INSTRUCTIONS FOR THE TASK>
When you reach the line with "Calculations on S1" in the listing below, transcribe it and each line after it up to and including the line with "With HSE06 hybrid DFT, we obtain for discandium", exactly and with nothing else.

TASK DATA>
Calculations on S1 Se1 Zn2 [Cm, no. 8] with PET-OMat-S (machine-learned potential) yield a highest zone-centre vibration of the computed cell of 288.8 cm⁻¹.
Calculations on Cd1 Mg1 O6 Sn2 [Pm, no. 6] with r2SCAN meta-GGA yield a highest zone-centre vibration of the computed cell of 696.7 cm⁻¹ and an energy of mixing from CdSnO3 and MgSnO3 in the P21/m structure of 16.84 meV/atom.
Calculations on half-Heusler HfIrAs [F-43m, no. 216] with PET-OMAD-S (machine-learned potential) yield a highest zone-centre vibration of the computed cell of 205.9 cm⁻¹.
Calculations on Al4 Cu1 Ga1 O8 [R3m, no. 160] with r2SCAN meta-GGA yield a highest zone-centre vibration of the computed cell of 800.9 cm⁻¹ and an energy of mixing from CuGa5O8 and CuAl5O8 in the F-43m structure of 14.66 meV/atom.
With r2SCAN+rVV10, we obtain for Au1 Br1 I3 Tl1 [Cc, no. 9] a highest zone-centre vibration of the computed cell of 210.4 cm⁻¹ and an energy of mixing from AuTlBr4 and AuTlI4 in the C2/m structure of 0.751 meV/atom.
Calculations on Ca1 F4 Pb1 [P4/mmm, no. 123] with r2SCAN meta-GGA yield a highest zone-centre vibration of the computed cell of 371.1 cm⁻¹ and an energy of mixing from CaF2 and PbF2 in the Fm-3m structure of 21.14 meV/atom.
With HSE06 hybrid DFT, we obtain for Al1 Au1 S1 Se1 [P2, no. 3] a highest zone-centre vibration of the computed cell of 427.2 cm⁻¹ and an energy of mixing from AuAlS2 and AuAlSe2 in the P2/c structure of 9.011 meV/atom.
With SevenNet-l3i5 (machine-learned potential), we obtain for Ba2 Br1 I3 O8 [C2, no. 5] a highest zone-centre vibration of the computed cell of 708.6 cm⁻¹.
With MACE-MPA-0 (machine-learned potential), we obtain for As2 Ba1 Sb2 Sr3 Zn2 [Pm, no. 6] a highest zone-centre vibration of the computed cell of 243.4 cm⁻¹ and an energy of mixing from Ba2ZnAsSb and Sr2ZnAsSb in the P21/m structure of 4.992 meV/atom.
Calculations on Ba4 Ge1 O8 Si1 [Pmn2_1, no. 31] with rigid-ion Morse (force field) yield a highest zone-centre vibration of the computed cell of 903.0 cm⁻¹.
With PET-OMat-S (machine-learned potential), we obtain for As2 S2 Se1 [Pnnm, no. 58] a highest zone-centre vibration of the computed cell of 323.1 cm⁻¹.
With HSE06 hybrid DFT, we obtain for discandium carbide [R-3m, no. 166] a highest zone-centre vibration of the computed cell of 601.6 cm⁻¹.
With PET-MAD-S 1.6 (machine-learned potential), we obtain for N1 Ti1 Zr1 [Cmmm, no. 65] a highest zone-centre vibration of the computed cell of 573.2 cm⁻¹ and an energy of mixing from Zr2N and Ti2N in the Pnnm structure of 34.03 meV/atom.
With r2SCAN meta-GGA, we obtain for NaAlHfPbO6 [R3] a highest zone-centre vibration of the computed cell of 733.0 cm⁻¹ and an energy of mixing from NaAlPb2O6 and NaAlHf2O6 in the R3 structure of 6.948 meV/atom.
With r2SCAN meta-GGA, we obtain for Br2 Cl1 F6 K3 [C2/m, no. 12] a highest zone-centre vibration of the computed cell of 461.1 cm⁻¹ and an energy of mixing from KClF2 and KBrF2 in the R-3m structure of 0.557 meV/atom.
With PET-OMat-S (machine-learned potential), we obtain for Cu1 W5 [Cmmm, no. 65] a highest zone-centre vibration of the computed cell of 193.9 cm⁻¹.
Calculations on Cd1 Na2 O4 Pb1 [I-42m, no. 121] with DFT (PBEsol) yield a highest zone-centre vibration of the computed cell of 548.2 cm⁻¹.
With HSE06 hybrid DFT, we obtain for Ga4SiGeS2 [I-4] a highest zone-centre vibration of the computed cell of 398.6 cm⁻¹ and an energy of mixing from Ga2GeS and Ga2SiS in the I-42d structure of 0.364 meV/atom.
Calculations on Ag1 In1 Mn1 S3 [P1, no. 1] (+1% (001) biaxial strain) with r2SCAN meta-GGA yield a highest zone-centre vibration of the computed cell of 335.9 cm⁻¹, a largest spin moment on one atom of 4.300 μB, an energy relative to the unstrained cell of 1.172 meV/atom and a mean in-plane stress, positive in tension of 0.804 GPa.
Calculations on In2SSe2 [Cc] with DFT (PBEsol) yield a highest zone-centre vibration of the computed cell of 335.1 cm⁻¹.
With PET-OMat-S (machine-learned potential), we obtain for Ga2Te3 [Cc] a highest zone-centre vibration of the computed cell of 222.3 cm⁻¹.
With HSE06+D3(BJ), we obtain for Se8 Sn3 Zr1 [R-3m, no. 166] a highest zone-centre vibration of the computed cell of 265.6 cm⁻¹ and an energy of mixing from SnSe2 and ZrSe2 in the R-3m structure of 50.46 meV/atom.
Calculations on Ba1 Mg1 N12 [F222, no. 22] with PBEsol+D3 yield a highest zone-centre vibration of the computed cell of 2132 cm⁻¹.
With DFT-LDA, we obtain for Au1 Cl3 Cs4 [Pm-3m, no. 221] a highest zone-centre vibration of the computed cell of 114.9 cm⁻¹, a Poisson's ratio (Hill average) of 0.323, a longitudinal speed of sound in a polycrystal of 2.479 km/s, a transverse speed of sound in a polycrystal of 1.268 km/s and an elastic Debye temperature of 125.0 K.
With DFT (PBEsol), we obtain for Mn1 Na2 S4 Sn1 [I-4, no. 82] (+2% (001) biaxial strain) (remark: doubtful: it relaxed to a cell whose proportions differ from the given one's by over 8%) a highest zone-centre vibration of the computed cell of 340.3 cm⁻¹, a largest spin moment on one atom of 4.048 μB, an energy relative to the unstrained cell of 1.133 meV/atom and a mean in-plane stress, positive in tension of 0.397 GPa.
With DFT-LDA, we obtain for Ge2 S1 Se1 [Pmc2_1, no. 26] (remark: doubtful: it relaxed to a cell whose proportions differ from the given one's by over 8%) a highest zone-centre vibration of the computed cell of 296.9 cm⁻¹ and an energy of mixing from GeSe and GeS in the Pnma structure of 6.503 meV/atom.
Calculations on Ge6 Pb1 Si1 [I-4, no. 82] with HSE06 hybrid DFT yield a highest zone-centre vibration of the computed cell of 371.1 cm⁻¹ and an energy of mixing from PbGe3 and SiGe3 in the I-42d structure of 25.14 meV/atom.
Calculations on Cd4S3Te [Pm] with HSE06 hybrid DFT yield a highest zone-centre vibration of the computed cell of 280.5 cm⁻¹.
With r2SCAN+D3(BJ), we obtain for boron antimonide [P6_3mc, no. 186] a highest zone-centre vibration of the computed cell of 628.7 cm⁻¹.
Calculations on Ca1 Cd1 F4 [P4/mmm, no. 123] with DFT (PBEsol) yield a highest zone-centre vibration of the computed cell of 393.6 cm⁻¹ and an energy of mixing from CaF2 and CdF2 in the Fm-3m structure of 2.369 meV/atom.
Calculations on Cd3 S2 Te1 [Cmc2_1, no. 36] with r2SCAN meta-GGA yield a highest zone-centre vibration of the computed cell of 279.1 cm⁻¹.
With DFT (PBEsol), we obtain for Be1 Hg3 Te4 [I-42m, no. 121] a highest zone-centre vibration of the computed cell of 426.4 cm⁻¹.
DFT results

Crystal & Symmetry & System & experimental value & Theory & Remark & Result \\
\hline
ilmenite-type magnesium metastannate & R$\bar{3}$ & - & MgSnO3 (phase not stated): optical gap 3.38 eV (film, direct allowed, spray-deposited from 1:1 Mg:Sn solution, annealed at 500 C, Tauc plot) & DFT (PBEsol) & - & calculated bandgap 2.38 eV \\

--

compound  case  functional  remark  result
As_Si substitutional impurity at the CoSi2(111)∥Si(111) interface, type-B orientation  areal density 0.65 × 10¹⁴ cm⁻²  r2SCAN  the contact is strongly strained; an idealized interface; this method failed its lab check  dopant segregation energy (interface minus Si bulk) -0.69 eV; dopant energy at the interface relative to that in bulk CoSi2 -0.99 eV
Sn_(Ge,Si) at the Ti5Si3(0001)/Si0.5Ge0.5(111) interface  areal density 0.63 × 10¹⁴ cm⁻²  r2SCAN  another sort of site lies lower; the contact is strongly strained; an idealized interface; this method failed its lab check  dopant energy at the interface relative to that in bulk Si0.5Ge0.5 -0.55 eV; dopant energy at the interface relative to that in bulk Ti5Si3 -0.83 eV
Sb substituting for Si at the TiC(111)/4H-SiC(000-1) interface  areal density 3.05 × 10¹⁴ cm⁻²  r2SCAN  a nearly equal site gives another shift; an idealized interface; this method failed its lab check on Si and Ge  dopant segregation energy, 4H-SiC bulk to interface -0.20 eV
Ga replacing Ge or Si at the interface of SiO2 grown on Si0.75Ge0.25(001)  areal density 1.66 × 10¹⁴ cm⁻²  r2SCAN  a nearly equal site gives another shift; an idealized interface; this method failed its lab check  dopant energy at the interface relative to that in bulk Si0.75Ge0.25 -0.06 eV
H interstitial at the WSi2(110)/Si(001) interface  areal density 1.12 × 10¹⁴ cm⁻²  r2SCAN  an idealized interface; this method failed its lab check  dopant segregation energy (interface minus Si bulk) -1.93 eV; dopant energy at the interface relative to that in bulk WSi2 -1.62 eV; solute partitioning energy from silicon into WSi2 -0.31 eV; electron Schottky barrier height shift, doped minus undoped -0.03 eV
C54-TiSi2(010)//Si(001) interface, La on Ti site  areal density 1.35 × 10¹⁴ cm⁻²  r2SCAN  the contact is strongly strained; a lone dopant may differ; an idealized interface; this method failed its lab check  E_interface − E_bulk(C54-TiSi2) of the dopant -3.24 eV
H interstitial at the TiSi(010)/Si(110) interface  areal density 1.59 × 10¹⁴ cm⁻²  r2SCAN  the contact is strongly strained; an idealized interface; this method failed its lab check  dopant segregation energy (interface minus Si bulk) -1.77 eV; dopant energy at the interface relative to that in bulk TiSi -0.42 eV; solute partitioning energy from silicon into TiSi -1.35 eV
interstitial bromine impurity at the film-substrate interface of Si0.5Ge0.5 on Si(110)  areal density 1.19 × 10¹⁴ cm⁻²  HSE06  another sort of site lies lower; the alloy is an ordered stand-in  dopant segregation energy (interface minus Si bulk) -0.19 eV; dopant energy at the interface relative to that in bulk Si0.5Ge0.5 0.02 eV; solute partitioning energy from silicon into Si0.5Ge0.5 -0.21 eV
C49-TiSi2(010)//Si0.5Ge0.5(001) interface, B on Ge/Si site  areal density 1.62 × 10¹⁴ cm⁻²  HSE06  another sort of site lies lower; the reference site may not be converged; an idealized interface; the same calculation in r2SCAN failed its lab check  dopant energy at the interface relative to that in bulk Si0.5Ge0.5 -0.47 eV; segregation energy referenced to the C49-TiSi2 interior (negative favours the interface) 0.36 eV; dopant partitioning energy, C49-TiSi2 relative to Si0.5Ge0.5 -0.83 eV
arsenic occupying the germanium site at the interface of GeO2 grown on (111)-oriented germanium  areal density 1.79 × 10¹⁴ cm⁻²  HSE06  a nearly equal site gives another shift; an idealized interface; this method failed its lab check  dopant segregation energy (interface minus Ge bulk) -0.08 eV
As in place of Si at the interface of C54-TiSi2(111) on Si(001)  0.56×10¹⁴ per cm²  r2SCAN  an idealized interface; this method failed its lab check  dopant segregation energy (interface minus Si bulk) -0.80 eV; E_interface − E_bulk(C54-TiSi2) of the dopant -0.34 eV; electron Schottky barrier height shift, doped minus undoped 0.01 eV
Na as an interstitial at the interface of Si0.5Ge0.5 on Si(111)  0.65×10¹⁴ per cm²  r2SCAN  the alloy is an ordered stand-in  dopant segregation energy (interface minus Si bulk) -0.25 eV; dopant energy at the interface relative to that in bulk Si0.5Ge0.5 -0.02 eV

* * *

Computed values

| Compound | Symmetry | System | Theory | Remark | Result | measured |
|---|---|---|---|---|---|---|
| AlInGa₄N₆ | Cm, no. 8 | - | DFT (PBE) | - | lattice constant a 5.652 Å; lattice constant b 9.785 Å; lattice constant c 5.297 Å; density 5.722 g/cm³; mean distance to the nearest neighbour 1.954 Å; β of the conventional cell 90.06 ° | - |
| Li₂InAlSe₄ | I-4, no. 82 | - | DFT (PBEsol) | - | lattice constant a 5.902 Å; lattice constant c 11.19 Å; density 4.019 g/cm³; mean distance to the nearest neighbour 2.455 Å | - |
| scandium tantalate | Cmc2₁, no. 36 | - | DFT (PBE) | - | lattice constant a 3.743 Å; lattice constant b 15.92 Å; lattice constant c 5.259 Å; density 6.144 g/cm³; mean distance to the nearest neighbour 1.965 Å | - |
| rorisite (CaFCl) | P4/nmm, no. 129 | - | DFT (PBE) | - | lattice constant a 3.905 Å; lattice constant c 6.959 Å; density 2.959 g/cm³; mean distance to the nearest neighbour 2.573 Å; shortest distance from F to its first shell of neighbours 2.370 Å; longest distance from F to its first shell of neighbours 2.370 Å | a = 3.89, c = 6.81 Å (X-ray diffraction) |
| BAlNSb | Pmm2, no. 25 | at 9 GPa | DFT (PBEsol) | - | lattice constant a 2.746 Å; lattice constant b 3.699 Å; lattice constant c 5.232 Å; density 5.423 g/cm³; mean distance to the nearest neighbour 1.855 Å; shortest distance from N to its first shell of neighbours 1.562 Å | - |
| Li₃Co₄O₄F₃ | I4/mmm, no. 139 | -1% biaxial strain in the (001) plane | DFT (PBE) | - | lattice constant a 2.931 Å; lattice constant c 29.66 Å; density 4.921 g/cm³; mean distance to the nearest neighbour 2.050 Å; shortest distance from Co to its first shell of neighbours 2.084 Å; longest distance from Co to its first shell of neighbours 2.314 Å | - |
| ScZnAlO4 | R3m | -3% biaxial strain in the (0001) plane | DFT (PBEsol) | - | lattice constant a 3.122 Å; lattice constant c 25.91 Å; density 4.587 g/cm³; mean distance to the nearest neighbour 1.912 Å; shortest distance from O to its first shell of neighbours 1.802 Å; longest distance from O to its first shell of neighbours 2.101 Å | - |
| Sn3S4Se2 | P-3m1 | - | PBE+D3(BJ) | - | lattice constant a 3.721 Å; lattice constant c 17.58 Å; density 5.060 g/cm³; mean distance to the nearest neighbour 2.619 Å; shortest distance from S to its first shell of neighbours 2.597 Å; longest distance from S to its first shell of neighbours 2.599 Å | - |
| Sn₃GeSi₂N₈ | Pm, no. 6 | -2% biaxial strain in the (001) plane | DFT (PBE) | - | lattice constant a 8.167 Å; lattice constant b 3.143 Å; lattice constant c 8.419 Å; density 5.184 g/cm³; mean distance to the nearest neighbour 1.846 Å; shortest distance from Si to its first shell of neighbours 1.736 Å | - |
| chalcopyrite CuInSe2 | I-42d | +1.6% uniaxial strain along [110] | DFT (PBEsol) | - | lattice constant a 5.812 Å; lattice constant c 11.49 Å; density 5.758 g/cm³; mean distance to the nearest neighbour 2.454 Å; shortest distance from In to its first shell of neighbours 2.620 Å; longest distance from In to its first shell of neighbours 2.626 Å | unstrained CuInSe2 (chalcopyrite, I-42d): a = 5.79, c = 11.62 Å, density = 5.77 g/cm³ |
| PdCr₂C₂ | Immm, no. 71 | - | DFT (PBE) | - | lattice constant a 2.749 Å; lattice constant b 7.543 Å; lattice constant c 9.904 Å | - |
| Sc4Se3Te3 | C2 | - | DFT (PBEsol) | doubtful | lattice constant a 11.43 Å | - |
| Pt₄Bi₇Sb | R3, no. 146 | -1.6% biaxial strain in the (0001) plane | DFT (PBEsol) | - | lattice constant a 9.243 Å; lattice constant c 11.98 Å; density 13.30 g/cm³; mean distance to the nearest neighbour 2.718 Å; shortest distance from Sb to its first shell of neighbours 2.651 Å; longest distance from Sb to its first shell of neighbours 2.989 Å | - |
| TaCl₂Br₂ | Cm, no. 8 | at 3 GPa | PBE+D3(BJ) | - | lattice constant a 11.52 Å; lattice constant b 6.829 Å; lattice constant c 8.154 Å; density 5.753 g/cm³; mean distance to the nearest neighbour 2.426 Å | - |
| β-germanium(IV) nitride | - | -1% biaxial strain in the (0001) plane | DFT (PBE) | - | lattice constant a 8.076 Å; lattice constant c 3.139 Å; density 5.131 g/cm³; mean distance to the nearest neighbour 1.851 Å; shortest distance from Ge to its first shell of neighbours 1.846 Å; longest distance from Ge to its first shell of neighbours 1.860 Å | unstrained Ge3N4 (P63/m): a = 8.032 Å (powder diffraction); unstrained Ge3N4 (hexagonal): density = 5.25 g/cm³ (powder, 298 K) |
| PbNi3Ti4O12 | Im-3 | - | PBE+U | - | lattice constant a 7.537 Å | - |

RESULT BELOW>
Calculations on S1 Se1 Zn2 [Cm, no. 8] with PET-OMat-S (machine-learned potential) yield a highest zone-centre vibration of the computed cell of 288.8 cm⁻¹.
Calculations on Cd1 Mg1 O6 Sn2 [Pm, no. 6] with r2SCAN meta-GGA yield a highest zone-centre vibration of the computed cell of 696.7 cm⁻¹ and an energy of mixing from CdSnO3 and MgSnO3 in the P21/m structure of 16.84 meV/atom.
Calculations on half-Heusler HfIrAs [F-43m, no. 216] with PET-OMAD-S (machine-learned potential) yield a highest zone-centre vibration of the computed cell of 205.9 cm⁻¹.
Calculations on Al4 Cu1 Ga1 O8 [R3m, no. 160] with r2SCAN meta-GGA yield a highest zone-centre vibration of the computed cell of 800.9 cm⁻¹ and an energy of mixing from CuGa5O8 and CuAl5O8 in the F-43m structure of 14.66 meV/atom.
With r2SCAN+rVV10, we obtain for Au1 Br1 I3 Tl1 [Cc, no. 9] a highest zone-centre vibration of the computed cell of 210.4 cm⁻¹ and an energy of mixing from AuTlBr4 and AuTlI4 in the C2/m structure of 0.751 meV/atom.
Calculations on Ca1 F4 Pb1 [P4/mmm, no. 123] with r2SCAN meta-GGA yield a highest zone-centre vibration of the computed cell of 371.1 cm⁻¹ and an energy of mixing from CaF2 and PbF2 in the Fm-3m structure of 21.14 meV/atom.
With HSE06 hybrid DFT, we obtain for Al1 Au1 S1 Se1 [P2, no. 3] a highest zone-centre vibration of the computed cell of 427.2 cm⁻¹ and an energy of mixing from AuAlS2 and AuAlSe2 in the P2/c structure of 9.011 meV/atom.
With SevenNet-l3i5 (machine-learned potential), we obtain for Ba2 Br1 I3 O8 [C2, no. 5] a highest zone-centre vibration of the computed cell of 708.6 cm⁻¹.
With MACE-MPA-0 (machine-learned potential), we obtain for As2 Ba1 Sb2 Sr3 Zn2 [Pm, no. 6] a highest zone-centre vibration of the computed cell of 243.4 cm⁻¹ and an energy of mixing from Ba2ZnAsSb and Sr2ZnAsSb in the P21/m structure of 4.992 meV/atom.
Calculations on Ba4 Ge1 O8 Si1 [Pmn2_1, no. 31] with rigid-ion Morse (force field) yield a highest zone-centre vibration of the computed cell of 903.0 cm⁻¹.
With PET-OMat-S (machine-learned potential), we obtain for As2 S2 Se1 [Pnnm, no. 58] a highest zone-centre vibration of the computed cell of 323.1 cm⁻¹.
With HSE06 hybrid DFT, we obtain for discandium carbide [R-3m, no. 166] a highest zone-centre vibration of the computed cell of 601.6 cm⁻¹.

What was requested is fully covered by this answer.